Created 09-29-2016 02:17 PM
Hi all,
I'm not developper, I'm admin for Hadoop plateform.
We have intalled HDP 2.4.2 so with SPARK 1.6.1 my questions concerning Versionning about Python and R.
All my servers are installed with Centos 6.8 with python 2.6.6 so it is possible to use PySpark ?
My developper said his wants python 2.7.X I don't know why. If I need to install Python 2.7 or 3 is need to install on all plateform or just in one datanode or master?
SparkR needs R to install, it is not ship with Spark ?
thanks.
Created 09-29-2016 05:37 PM
For Python:
I'd recommend installing python Anaconda 2.7 on all nodes of your cluster. If your developer would like to manually add python files/scripts, he can use the --py-files argument as part of the spark-submit statement. As an alternative, you can also reference python scripts/files from within your pyspark code using addPyFile, such as sc.addPyFile("mymodule.py"). Just as an FYI, PySpark will run fine if you have python 2.6 installed, but you will just not be able to use the more recent packages.
For R:
As @lgeorge mentioned, you will want to install R (and all required packages) to each node of your cluster. Also make sure your JAVA_HOME environment variable is set, then you should be able to launch SparkR.
Created 09-29-2016 03:06 PM
@mayki wogno, regarding your last question--I believe you need to install R separately before using it with Spark/SparkR. There is additional info in our HDP 2.5.0 documentation (SparkR is in tech preview until HDP 2.5); see http://docs.hortonworks.com/HDPDocuments/HDP2/HDP-2.5.0/bk_spark-component-guide/content/ch_spark-r.....

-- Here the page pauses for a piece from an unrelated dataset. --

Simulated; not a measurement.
{"material": "amorphous SiO₂/largely crystalline HfO₂ with an oxide layer of 50% Al and 50% Ra", "family": "dipole layers between amorphous silica and largely crystalline hafnia", "design": {"dopant": "Ra", "codopant": "Al", "share": 50}, "added_cations_1e14_per_cm2": {"Al": 3.63, "Ra": 3.63}, "method": "Learned potentials made this structure. NEP89 quenched the two films, and PET-MAD relaxed them, and then, with every mass set to 25 u, melted the middle of the stack at 5000 K, held it at 3200 K for 4.5 ps, cooled it to 1400 K in 9 ps and then to 100 K, and relaxed it. r²SCAN at 500 eV (PAW, Γ point, dipole correction) then relaxed it for up to 12 steps, towards 0.12 eV/Å. Atoms tagged 0 stayed where the potentials put them, and those tagged 2 moved as one body. The undoped stacks' and crystalline oxides' values were calculated beforehand in the DFT code, with the same PAW files. A threshold shift is the vacuum step of a blank, which is the same stack with a layer of HfO₂, less this stack's.", "check_against_measurements": "This method missed its check: for six elements, differences between mean shifts were 0.32 V off, where 0.25 was allowed and predicting no change gives 0.44. That supports a large change's direction, and not its size. The other quantities are unchecked. Measured with Al alone, in other stacks: +40 mV for each 10¹⁴/cm² (Suarez-Segovia et al., IEEE Electron Device Letters), and +0.12 V for 0.56 nm of its oxide (Zheng et al., IEEE Transactions on Electron Devices, 2022). No measured shift was compared for Ra.", "limits": "There is no silicon channel, gate metal or fixed charge, and the layer was put at the interface by hand. The potentials have no explicit long-range electrostatics. PET-MAD's energies favour large dipoles more than r²SCAN's do, so it probably exaggerates differences between layers. The slab's free faces can set its gap. The melt's height is fixed by an assumed volume for each oxide, which the added thickness mostly repeats.", "note": "This is one small glass. Its step scatters from glass to glass by 0.6 to 1.2 V, depending on the layer, so only the mean of many is a prediction. A state's shares are as the DFT code divides it among the atoms, and another division would give other shares.", "zero_of_the_shifts": "The blank only adds HfO₂ to HfO₂, which should shift nothing, yet its vacuum step lies 0.26 ± 0.05 V from that of the stack with no layer, for an unknown cause. So the zero of these shifts is unsure by about that much, and those from the blank were mostly more negative than the measured ones.", "threshold_shift_of_all_cells_V": {"mean": -0.494, "standard_error": 0.077, "cells": 127, "mean_from_the_stack_with_no_layer": -0.227}, "r2SCAN": {"vacuum_step_hafnia_less_silica_eV": -1.537, "slab_gap_eV": 3.213, "highest_filled_state_shares": {"Si": 0.01, "O": 0.93, "Hf": 0.0, "Al": 0.02, "Ra": 0.04}, "lowest_empty_state_shares": {"Si": 0.0, "O": 0.44, "Hf": 0.54, "Al": 0.0, "Ra": 0.01}, "threshold_shift_V": -0.605, "largest_force_left_eV_per_angstrom": 0.089, "dopants": {"Al": {"effective_coordination_number": 3.81, "oxygen_bond_angstrom": 1.759, "share_of_its_oxygens_on_Si": 0.47, "share_of_its_oxygens_on_Hf": 0.33}, "Ra": {"effective_coordination_number": 5.7, "oxygen_bond_angstrom": 2.817, "share_of_its_oxygens_on_Si": 0.32, "share_of_its_oxygens_on_Hf": 0.63}}, "Si_O_Si_bridges": 44, "oxygens_on_one_Si": 8, "O_O_bonds": 0}, "structure_from_the_learned_potentials": {"cell_angstrom": [10.5, 10.5, 29.0], "elements": "Si Si O O O Si O Si Si O O Si O O Si O O O O O O Si O O Si Si Si Si O O O Si O O O O Si O Si O O O O O Si O O O Si O O Si O Si O O Si O O O Si O Si O O O O O Si O Si O Hf O Hf O O O O O O O O O Hf Hf Hf Hf O O O O O O O Hf Hf Hf O O O O O Hf Hf O O O O Hf O Hf O O O Hf O Hf Hf O Hf O O Hf O O O O Hf Hf Hf O Hf O O O O O Hf O Hf O O O O Al O Ra O O Ra O Al Ra Al O O Al O O O Ra", "tags": "110100111011100001001011010000100110001000000011011111000101111100111011111111111121212121222112112221222221222212122122121212212121112121111222111111111111111111", "positions_angstrom": [[9.206, 5.428, 11.594], [5.755, 7.533, 9.363], [6.332, 1.3, 5.026], [4.118, 4.054, 12.403], [5.314, 8.679, 8.233], [4.929, 1.329, 5.879], [3.582, 1.727, 11.314], [7.315, 3.83, 10.217], [0.281, 10.037, 11.65], [9.841, 3.925, 6.753], [5.713, 3.441, 10.328], [7.331, 1.502, 11.861], [1.559, 3.69, 11.319], [1.359, 10.039, 5.272], [8.41, 9.022, 7.22], [3.289, 8.158, 5.452], [5.456, 6.79, 6.249], [7.666, 5.146, 11.122], [3.045, 9.826, 7.465], [9.927, 9.384, 6.791], [4.478, 6.609, 9.838], [8.284, 3.799, 7.214], [1.479, 0.017, 10.68], [10.103, 5.064, 10.304], [10.483, 0.13, 5.917], [9.989, 7.802, 13.395], [7.74, 1.018, 5.8], [6.879, 6.454, 6.943], [4.402, 2.863, 5.959], [0.426, 1.409, 6.788], [8.13, 1.236, 13.247], [3.821, 6.833, 6.232], [3.861, 0.31, 5.189], [5.879, 1.962, 12.407], [9.58, 4.532, 12.879], [8.003, 7.577, 6.615], [0.567, 2.962, 7.179], [3.082, 6.84, 7.71], [0.925, 4.158, 9.934], [7.867, 2.301, 6.786], [8.279, 9.181, 8.812], [9.19, 0.723, 5.046], [6.716, 6.516, 8.563], [3.444, 5.372, 5.605], [4.472, 10.071, 8.238], [1.948, 3.514, 6.604], [0.118, 0.687, 12.777], [4.085, 10.373, 9.747], [2.856, 9.693, 5.835], [9.372, 6.946, 12.161], [8.084, 2.585, 10.964], [3.404, 5.792, 8.87], [6.682, 8.223, 10.563], [9.614, 1.294, 13.883], [8.104, 3.951, 8.806], [0.556, 2.949, 8.797], [3.469, 4.04, 6.555], [2.002, 5.312, 9.465], [7.447, 10.14, 6.582], [8.791, 8.714, 14.02], [4.753, 2.853, 11.581], [3.368, 9.589, 12.11], [0.087, 4.277, 14.119], [10.261, 2.674, 14.39], [3.98, 4.497, 8.06], [5.157, 0.792, 7.413], [1.636, 4.528, 13.901], [7.121, 0.154, 10.978], [3.108, 0.211, 10.973], [7.414, 4.981, 6.518], [7.883, 9.358, 10.352], [9.376, 9.531, 11.037], [7.911, 6.283, 19.9], [1.922, 7.466, 17.299], [7.604, 1.384, 19.889], [4.183, 2.275, 18.2], [2.465, 10.356, 20.194], [3.953, 4.894, 18.336], [9.505, 7.742, 20.342], [9.374, 5.007, 20.202], [5.743, 2.556, 20.332], [2.197, 5.021, 20.131], [2.395, 9.454, 23.966], [7.232, 7.988, 19.009], [2.392, 2.769, 22.44], [0.241, 6.605, 16.563], [5.892, 8.018, 22.446], [9.142, 8.804, 18.469], [4.143, 6.615, 21.96], [7.72, 9.672, 17.029], [9.394, 9.45, 23.971], [7.642, 9.137, 22.153], [2.392, 1.393, 23.913], [9.035, 0.006, 19.535], [5.437, 8.312, 16.186], [4.145, 0.104, 23.538], [2.523, 8.822, 18.788], [0.565, 0.885, 19.868], [2.393, 6.644, 23.916], [0.643, 9.137, 22.15], [0.646, 6.616, 21.959], [9.441, 6.654, 18.175], [0.643, 3.887, 22.148], [5.893, 2.77, 22.44], [7.644, 0.103, 23.539], [2.39, 4.202, 23.967], [7.641, 6.617, 21.96], [2.281, 7.529, 20.297], [4.142, 1.366, 21.956], [7.643, 5.353, 23.539], [0.645, 1.365, 21.955], [9.393, 2.769, 22.44], [9.457, 2.296, 20.341], [5.894, 4.198, 23.969], [3.903, 10.102, 18.046], [4.142, 5.353, 23.541], [7.644, 1.365, 21.956], [5.783, 9.044, 17.935], [0.644, 5.353, 23.538], [9.393, 6.64, 23.913], [2.275, 3.572, 18.461], [4.143, 3.888, 22.152], [6.085, 5.397, 19.708], [9.393, 8.019, 22.444], [4.451, 7.726, 18.913], [4.146, 9.14, 22.149], [9.393, 1.389, 23.909], [0.847, 5.013, 17.981], [2.394, 8.02, 22.443], [4.118, 1.013, 19.806], [0.644, 0.104, 23.536], [3.108, 8.521, 14.479], [3.915, 6.101, 19.921], [0.971, 1.912, 18.223], [5.892, 9.447, 23.974], [4.223, 1.127, 15.351], [9.394, 4.2, 23.967], [2.475, 2.414, 20.255], [5.684, 3.704, 18.493], [6.008, 0.071, 19.507], [0.474, 6.062, 19.84], [5.894, 1.388, 23.908], [7.644, 3.888, 22.15], [5.89, 6.639, 23.915], [5.538, 3.711, 16.489], [8.805, 9.443, 15.637], [7.368, 2.625, 18.353], [3.857, 6.193, 15.639], [0.39, 7.152, 14.532], [9.946, 8.513, 16.561], [9.463, 3.007, 17.082], [0.635, 9.592, 18.626], [2.502, 4.775, 12.38], [1.958, 10.479, 15.802], [4.195, 2.559, 16.292], [2.689, 6.52, 12.386], [10.055, 4.964, 15.495], [2.556, 8.151, 12.878], [0.732, 8.718, 12.581], [2.639, 3.356, 16.462], [9.54, 0.5, 15.288], [5.417, 9.843, 14.031]]}, "structure_after_r2SCAN": {"cell_angstrom": [10.5, 10.5, 29.0], "elements": "Si Si O O O Si O Si Si O O Si O O Si O O O O O O Si O O Si Si Si Si O O O Si O O O O Si O Si O O O O O Si O O O Si O O Si O Si O O Si O O O Si O Si O O O O O Si O Si O Hf O Hf O O O O O O O O O Hf Hf Hf Hf O O O O O O O Hf Hf Hf O O O O O Hf Hf O O O O Hf O Hf O O O Hf O Hf Hf O Hf O O Hf O O O O Hf Hf Hf O Hf O O O O O Hf O Hf O O O O Al O Ra O O Ra O Al Ra Al O O Al O O O Ra", "tags": "110100111011100001001011010000100110001000000011011111000101111100111011111111111121212121222112112221222221222212122122121212212121112121111222111111111111111111", "positions_angstrom": [[9.257, 5.102, 11.716], [5.746, 7.518, 9.356], [6.332, 1.3, 5.026], [4.269, 3.797, 12.502], [5.314, 8.679, 8.233], [4.929, 1.329, 5.879], [3.73, 1.416, 11.58], [7.374, 3.598, 10.234], [0.409, 9.66, 11.693], [9.841, 3.925, 6.753], [5.781, 3.162, 10.369], [7.514, 1.317, 11.948], [1.77, 3.476, 11.193], [1.359, 10.039, 5.272], [8.41, 9.022, 7.22], [3.289, 8.158, 5.452], [5.456, 6.79, 6.249], [7.715, 4.831, 11.253], [3.045, 9.826, 7.465], [9.927, 9.384, 6.791], [4.47, 6.596, 9.827], [8.284, 3.799, 7.214], [1.598, -0.254, 10.767], [10.163, 4.867, 10.415], [10.483, 0.13, 5.917], [10.137, 7.434, 13.435], [7.74, 1.018, 5.8], [6.879, 6.454, 6.943], [4.402, 2.863, 5.959], [0.426, 1.409, 6.788], [8.352, 1.051, 13.302], [3.821, 6.833, 6.232], [3.861, 0.31, 5.189], [6.091, 1.807, 12.522], [9.715, 4.142, 12.93], [8.003, 7.577, 6.615], [0.567, 2.962, 7.179], [3.082, 6.84, 7.71], [1.002, 4.075, 9.939], [7.867, 2.301, 6.786], [8.279, 9.181, 8.812], [9.19, 0.723, 5.046], [6.716, 6.516, 8.563], [3.444, 5.372, 5.605], [4.472, 10.071, 8.238], [1.948, 3.514, 6.604], [0.267, 0.223, 12.898], [4.123, 10.352, 9.751], [2.856, 9.693, 5.835], [9.37, 6.612, 12.276], [8.194, 2.327, 10.891], [3.383, 5.786, 8.875], [6.728, 8.101, 10.557], [9.799, 0.897, 13.989], [8.104, 3.951, 8.806], [0.556, 2.949, 8.797], [3.469, 4.04, 6.555], [1.961, 5.301, 9.414], [7.447, 10.14, 6.582], [8.992, 8.374, 14.107], [4.899, 2.579, 11.698], [3.523, 9.199, 12.062], [0.254, 3.856, 14.147], [10.518, 2.253, 14.439], [3.98, 4.497, 8.06], [5.157, 0.792, 7.413], [1.795, 4.164, 13.896], [7.275, -0.067, 11.14], [3.226, -0.055, 11.082], [7.414, 4.981, 6.518], [7.977, 9.187, 10.384], [9.501, 9.207, 11.026], [8.201, 5.468, 19.926], [2.298, 6.823, 17.198], [7.899, 0.541, 19.909], [4.501, 1.476, 18.223], [2.778, 9.522, 20.232], [4.254, 4.085, 18.359], [9.749, 6.873, 20.399], [9.652, 4.165, 20.039], [6.032, 1.697, 20.379], [2.487, 4.164, 20.168], [2.675, 8.528, 23.998], [7.538, 7.119, 18.954], [2.672, 1.844, 22.472], [0.568, 6.095, 16.5], [6.172, 7.092, 22.478], [9.413, 8.049, 18.509], [4.423, 5.689, 21.992], [7.986, 9.044, 17.166], [9.674, 8.524, 24.003], [7.922, 8.211, 22.185], [2.672, 0.468, 23.945], [9.342, -0.841, 19.678], [5.814, 7.498, 16.211], [4.425, -0.822, 23.57], [2.832, 8.024, 18.805], [0.87, 0.076, 19.871], [2.673, 5.718, 23.948], [0.923, 8.211, 22.182], [0.926, 5.69, 21.991], [9.884, 6.001, 18.156], [0.923, 2.961, 22.18], [6.173, 1.844, 22.472], [7.924, -0.823, 23.571], [2.671, 3.276, 23.999], [7.921, 5.691, 21.992], [2.538, 6.671, 20.286], [4.422, 0.44, 21.988], [7.923, 4.428, 23.571], [0.925, 0.439, 21.987], [9.673, 1.843, 22.472], [9.748, 1.461, 20.387], [6.174, 3.272, 24.002], [4.208, 9.314, 18.072], [4.423, 4.428, 23.573], [7.924, 0.439, 21.988], [6.076, 8.234, 17.947], [0.924, 4.427, 23.57], [9.674, 5.714, 23.945], [2.579, 2.77, 18.447], [4.423, 2.962, 22.184], [6.361, 4.58, 19.77], [9.673, 7.093, 22.476], [4.742, 6.933, 18.978], [4.426, 8.214, 22.181], [9.673, 0.463, 23.941], [1.247, 4.301, 17.962], [2.674, 7.094, 22.475], [4.42, 0.176, 19.815], [0.924, -0.822, 23.568], [3.383, 7.932, 14.402], [4.203, 5.272, 19.926], [1.23, 1.14, 18.238], [6.172, 8.522, 24.006], [4.608, 0.392, 15.393], [9.674, 3.274, 24.0], [2.77, 1.563, 20.276], [5.997, 2.882, 18.54], [6.305, -0.775, 19.584], [0.788, 5.239, 19.803], [6.174, 0.462, 23.94], [7.924, 2.962, 22.182], [6.17, 5.713, 23.947], [5.884, 2.962, 16.55], [9.058, 8.994, 15.758], [7.677, 1.809, 18.405], [4.221, 5.436, 15.592], [0.556, 6.696, 14.491], [10.217, 7.98, 16.574], [9.757, 2.513, 17.178], [0.929, 8.782, 18.71], [2.636, 4.463, 12.371], [2.252, 9.903, 15.827], [4.557, 1.811, 16.321], [2.742, 6.169, 12.186], [10.228, 4.503, 15.534], [2.732, 7.738, 12.828], [0.865, 8.303, 12.56], [2.971, 2.546, 16.463], [9.688, 0.102, 15.395], [5.721, 9.137, 13.99]]}, "run_times": ["melt and quench of 2 cells with the learned potential PET-MAD, 64 runs (162 atoms): 1,942 to 4,843 s each on 4 vCPUs (AMD EPYC, Intel Xeon).", "r²SCAN relaxation, 128 runs (162 atoms): 213 to 3,487 s each on 16 vCPUs (AMD EPYC, Intel Xeon).", "HSE06 single point, 4 runs (162 atoms): 489 to 642 s each on 16 vCPUs (AMD EPYC)."]}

Created 09-29-2016 05:37 PM
For Python:
I'd recommend installing python Anaconda 2.7 on all nodes of your cluster. If your developer would like to manually add python files/scripts, he can use the --py-files argument as part of the spark-submit statement. As an alternative, you can also reference python scripts/files from within your pyspark code using addPyFile, such as sc.addPyFile("mymodule.py"). Just as an FYI, PySpark will run fine if you have python 2.6 installed, but you will just not be able to use the more recent packages.
For R:
As @lgeorge mentioned, you will want to install R (and all required packages) to each node of your cluster. Also make sure your JAVA_HOME environment variable is set, then you should be able to launch SparkR.